This guide is designed students in the online English 206 World Literature II classes. What is the difference between this guide, and the guide for on campus students? A few things:
This guide is going to focus online resources. Very few of you will be coming to the physical library so I want to highlight our online resources that you can use. (You are of course more than welcome to come to the main library)
The time lines for the on campus and off campus classes are different. This guide is designed to reflect the online class schedule.
Conduct a subject search on the author of the work in question. This will give you books about the author.
Don't forget to use Boolean Operators (AND, OR, NOT). These can help you focus your results.
If you are looking for literary criticism, try a subject search on the author's last name AND criticism.
If your author is associated with a literary movement (e.g. Harlem Renaissance) do a subject search on the movement.
How do you do a subject search?
Go to the OneSearch and type in the subject you are looking for (e.g.
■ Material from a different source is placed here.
Simulation summary

r²SCAN run on Si4O5N2 on Si(001), Si dangling bond (backed by three Si, a model of the Pb1 centre) with added OH near the interface, 1.1 angstroms inside the silicon from interface 2 (remark: one site in one model; the site was built around H, so may be tight; a lower structure may be missing; not checked against measurements) finished: dissociation energy into the defect plus a free OH radical (positive if bound), charge 0 conserved = 4.22 eV, binding energy (positive if bound) relative to a free OH radical (Fermi level at the VBM of Si) = 4.22 eV, binding energy (positive if bound) relative to a free OH radical (Fermi level at mid-gap of Si) = 4.22 eV, binding energy (positive if bound) relative to a free OH radical (Fermi level at the CBM of Si) = 4.22 eV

Harlem Renaissnance), then hit return.
On the results screen, go next to the search bar and click on the advanced search link
On the Advanced Search screen you want to go to the drop down menu next to where it says Any field and select subject.
Under Material Type (to the right of the top search bar) from the drop down menu select Books/eBooks.
When you've selected all of these, click on the Search link.
If you are having difficulty finding information, talk to your professor or one of the librarians at the Research Assistance desk.
Advanced Search Suggestions
Remember to use Boolean Operators(AND, OR, NOT) in your search to make it more efficient.
When looking for information on an author, check to see: if they have a pen name, if they wrote under an alias, or if their name translates multiple ways when converted into English. If any of these apply, OR together all the possible names in your search. Ex. Elliot, George OR Evans, Mary Ann
Take advantage of the Gale collections of criticism excerpts found in Literature Criticism Online. These excerpts can give you a good idea about the content of a particular article. If you decide that the article will be useful, the citation information is given so you can find the complete article in the library or request it through interlibrary loan. Show Me
This search displays, by title, the library's holdings for over 94,000 periodicals, including scholarly journals, popular magazines, and newspapers (such as Science, Time, and The Wall Street Journal).